(TASK ITEM)
Please answer these questions from the text on nuclear power costs below.
(a) Which three things are left out of the cost of the plant in Turkey?
(b) How many tradesmen are on site at Plant Vogtle?
(c) What do the daily running costs of US nuclear plants average per MWh?

A reality check on the cost of nuclear power for Australia

These are Plant Vogtle in the US (US$27.5bn, 2.2GW), Framanville France (€12.4bn+, 1.6 GW), Olkiluoto in Finland (around €10 bn+, 1.6 GW) and Hinckley Point in the UK (₤22 bn+, 3.2 GW).

There are two further plants whose power costs have been published, Akkuyu in Turkey US$127/MWh and Barakah in the Emirates US$110/MWh.

It should be emphasised that none of these costs are the full cost recovery. For example in the British case it is estimated that some $10 bn has been spent by others on upgrading the grid and backup power supplies. In Turkey the cost of the plant is just that, and doesn’t include civil works, grid connections, cooling water supply.

In the US plant Vogtle has benefited from some US$8bn of federal government loan guarantees and an unusual form of financing where customers have paid about 8% premium on their bills for 10-12 years before the plant is to be commissioned.

All of the plants get catastrophe insurance and some security from their government and most have inadequate bond structures for long term waste storage. They also rarely pay for cooling water. Many have preferential supply agreements which will require other cheaper sources of power to turn off to allow the nuclear plants to keep running.

However, even on the published information, nuclear power plants in democracies are running at about A$13m/MW.

In our case we do not have an experienced nuclear workforce, Australian construction costs are higher by 20-30% for large projects –  and there are 5,000 tradesmen on site at Plant Vogtle out of a workforce of 9,000 as nuclear power plants are very large projects.

We do not have the heavy fabrication facilities required, and these cost hundreds of millions to build  For example the Osborne Naval Shipyard design for 1/10th of the throughput of a nuclear fab shop cost $380m.  Even the inspectors would have to be imported.

So it is reasonable to suggest that new nuclear in Australia would cost at least A$16m per MW including subsidised construction finance, resulting in a first day of operation cost of a 2.2 GW plant of A$41 bn. Amortised over 50 years station life at a very low weighted average cost of capital at 5.5% – lower than plant Vogtle – that still works out at about $2.4 bn/yr.

Due to the variability of demand in Australia the plants would be unlikely to be able to achieve a capacity factor above about 80% – halfway between the US and France and higher than Korea.  So over a typical year a two unit 2.2 GW plant would be expected to generate about 15,500,000 MWh meaning the fixed costs per MWh would be $2.4bn/15.5m or $156/MWh.

The daily running costs of US nuclear plants average out at US$40/MWh.  This is lower than France and almost certainly lower than any new nuclear plant in Australia could achieve due to the much larger American skill base, higher utilisation and lower operating temperatures.  The best case for Australia would be A$60+ for maintenace and operation. Thus an Australian nuclear power station could be expected to deliver power at a cost of A$216/MWh.

(DATA RECORDS)
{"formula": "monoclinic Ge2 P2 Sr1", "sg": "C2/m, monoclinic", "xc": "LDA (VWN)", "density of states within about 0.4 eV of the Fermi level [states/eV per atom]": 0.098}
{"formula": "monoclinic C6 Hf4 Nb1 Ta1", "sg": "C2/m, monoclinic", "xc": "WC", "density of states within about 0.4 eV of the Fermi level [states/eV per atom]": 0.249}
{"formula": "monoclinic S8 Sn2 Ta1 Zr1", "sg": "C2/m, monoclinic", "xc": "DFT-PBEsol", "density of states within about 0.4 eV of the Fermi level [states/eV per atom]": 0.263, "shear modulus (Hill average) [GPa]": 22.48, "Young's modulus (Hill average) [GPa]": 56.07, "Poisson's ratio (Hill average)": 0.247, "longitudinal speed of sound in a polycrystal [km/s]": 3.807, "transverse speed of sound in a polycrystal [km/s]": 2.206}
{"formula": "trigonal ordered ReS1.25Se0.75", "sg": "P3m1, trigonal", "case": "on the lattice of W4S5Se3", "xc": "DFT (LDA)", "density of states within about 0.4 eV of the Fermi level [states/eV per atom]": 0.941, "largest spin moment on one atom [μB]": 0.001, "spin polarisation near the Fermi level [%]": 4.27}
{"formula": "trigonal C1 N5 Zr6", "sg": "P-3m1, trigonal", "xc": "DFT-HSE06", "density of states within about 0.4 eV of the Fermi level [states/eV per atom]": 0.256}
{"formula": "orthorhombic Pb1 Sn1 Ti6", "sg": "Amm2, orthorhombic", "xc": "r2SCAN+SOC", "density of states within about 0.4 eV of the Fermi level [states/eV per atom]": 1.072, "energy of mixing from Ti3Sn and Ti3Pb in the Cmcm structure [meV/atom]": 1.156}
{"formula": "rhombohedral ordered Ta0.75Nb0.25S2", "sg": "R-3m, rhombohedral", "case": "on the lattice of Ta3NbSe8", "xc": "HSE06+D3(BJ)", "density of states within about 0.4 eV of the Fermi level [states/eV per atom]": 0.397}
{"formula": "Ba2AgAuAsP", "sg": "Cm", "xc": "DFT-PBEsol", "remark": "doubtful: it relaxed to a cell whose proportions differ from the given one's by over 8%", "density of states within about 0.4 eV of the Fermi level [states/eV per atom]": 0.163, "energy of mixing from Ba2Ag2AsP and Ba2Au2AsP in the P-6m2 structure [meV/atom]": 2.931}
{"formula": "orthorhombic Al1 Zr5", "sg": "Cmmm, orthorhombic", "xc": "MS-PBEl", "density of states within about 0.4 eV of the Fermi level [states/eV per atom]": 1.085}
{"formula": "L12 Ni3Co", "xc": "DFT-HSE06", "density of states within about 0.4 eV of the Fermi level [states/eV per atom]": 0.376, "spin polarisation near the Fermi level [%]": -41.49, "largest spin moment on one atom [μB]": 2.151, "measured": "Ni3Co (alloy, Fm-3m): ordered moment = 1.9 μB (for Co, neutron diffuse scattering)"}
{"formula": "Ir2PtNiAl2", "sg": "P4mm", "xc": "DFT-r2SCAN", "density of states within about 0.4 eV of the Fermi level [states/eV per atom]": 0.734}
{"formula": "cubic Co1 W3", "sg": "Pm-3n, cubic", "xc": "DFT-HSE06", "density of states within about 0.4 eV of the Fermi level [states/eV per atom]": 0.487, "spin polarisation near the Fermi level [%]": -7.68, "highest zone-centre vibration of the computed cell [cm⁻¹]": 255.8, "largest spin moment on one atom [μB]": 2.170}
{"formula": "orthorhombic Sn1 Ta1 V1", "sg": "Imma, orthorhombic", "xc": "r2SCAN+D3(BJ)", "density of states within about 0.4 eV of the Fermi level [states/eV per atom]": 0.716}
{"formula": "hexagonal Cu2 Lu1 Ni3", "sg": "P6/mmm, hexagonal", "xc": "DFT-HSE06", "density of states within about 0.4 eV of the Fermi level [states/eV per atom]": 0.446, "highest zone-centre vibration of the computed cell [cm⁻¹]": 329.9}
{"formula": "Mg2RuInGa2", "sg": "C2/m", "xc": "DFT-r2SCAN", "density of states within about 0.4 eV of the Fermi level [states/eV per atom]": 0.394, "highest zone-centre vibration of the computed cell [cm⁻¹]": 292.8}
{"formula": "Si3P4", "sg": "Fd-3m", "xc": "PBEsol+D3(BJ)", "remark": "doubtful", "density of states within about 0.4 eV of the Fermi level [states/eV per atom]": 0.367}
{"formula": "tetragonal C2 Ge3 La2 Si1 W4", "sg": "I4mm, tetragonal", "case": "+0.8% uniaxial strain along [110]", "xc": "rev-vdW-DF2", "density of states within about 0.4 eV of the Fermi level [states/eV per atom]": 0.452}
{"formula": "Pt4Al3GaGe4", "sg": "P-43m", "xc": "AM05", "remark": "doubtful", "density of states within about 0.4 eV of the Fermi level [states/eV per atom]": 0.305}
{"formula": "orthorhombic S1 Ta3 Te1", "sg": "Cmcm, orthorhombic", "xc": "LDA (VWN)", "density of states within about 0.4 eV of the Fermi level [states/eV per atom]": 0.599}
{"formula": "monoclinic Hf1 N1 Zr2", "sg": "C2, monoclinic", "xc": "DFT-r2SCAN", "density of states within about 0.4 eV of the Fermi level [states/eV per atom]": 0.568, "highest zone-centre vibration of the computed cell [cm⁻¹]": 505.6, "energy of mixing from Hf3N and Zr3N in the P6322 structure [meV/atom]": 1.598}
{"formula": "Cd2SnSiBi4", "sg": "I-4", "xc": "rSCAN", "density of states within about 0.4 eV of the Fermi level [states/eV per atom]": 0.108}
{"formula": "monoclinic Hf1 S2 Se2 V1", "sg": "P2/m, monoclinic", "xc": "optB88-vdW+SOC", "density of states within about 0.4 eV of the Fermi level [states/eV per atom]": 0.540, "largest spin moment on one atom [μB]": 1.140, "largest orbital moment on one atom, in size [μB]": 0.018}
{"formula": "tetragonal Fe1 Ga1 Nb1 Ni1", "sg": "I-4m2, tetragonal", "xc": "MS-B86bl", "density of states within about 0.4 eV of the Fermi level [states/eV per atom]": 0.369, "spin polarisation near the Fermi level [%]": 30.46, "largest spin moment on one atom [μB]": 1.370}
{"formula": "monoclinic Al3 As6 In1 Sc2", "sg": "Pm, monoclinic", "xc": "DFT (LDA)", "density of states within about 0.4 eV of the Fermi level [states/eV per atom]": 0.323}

* * *

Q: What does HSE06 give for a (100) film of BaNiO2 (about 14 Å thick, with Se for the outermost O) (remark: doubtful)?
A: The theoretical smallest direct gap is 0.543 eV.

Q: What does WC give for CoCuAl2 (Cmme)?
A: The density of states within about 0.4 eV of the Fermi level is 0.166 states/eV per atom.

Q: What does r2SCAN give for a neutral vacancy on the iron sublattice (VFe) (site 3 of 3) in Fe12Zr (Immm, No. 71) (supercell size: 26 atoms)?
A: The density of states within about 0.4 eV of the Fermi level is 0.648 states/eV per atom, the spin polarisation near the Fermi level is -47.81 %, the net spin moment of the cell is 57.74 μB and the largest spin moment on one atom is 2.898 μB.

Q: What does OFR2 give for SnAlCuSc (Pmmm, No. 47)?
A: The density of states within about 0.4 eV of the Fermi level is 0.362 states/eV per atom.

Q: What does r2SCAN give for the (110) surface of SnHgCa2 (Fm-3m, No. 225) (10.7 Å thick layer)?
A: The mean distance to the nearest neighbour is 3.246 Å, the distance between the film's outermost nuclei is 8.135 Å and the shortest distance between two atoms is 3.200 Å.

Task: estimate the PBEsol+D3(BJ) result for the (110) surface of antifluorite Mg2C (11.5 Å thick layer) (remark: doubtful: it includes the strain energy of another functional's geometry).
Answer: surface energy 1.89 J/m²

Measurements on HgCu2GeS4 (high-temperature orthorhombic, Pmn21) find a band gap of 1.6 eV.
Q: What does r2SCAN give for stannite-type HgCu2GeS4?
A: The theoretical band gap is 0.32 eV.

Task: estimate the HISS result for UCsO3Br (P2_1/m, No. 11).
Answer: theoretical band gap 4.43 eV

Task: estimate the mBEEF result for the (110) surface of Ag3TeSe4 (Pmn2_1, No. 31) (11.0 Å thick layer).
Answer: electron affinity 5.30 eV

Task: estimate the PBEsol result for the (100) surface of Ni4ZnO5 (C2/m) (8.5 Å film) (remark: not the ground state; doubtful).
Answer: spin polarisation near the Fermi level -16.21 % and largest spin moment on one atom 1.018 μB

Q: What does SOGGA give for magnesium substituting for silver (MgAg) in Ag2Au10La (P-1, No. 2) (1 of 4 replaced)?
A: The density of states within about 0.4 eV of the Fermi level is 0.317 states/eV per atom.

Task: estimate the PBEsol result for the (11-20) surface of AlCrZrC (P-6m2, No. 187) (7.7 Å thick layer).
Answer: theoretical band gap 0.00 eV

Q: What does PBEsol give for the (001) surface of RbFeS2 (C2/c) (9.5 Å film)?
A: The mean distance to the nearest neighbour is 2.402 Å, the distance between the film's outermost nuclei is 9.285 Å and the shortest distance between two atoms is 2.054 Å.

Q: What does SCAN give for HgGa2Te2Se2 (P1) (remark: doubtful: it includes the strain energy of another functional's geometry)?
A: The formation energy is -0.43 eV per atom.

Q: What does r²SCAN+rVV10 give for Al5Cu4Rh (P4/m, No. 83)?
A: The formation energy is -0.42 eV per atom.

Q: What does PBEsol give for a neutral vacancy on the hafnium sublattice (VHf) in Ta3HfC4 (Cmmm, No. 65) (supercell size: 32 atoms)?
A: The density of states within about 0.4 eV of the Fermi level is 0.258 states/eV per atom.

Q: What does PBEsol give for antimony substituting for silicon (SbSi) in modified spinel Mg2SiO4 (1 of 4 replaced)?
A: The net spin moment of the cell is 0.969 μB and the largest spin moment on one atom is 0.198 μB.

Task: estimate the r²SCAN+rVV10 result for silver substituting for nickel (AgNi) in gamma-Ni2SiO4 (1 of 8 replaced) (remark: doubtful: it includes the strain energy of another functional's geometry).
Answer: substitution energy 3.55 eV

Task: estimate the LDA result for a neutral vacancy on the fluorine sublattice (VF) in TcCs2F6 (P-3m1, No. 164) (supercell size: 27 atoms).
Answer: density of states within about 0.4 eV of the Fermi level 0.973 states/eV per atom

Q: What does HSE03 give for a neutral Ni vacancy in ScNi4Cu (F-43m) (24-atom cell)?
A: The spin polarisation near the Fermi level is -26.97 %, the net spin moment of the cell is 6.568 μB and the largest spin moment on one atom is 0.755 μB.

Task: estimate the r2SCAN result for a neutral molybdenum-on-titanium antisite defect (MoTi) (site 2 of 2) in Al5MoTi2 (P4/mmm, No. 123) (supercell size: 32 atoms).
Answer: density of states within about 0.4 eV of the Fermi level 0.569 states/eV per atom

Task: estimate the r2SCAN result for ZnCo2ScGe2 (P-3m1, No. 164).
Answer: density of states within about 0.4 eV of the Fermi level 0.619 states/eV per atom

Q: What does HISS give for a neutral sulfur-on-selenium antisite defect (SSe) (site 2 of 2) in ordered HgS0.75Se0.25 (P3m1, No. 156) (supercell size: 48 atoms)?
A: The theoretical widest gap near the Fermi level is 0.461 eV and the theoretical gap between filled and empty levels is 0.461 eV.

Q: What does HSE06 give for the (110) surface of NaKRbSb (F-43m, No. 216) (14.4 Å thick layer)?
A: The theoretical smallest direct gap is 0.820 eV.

(EXERCISE SOLUTION)
(a) Civil works, grid connections and cooling water supply.
(b) 5,000.
(c) US$40 per MWh.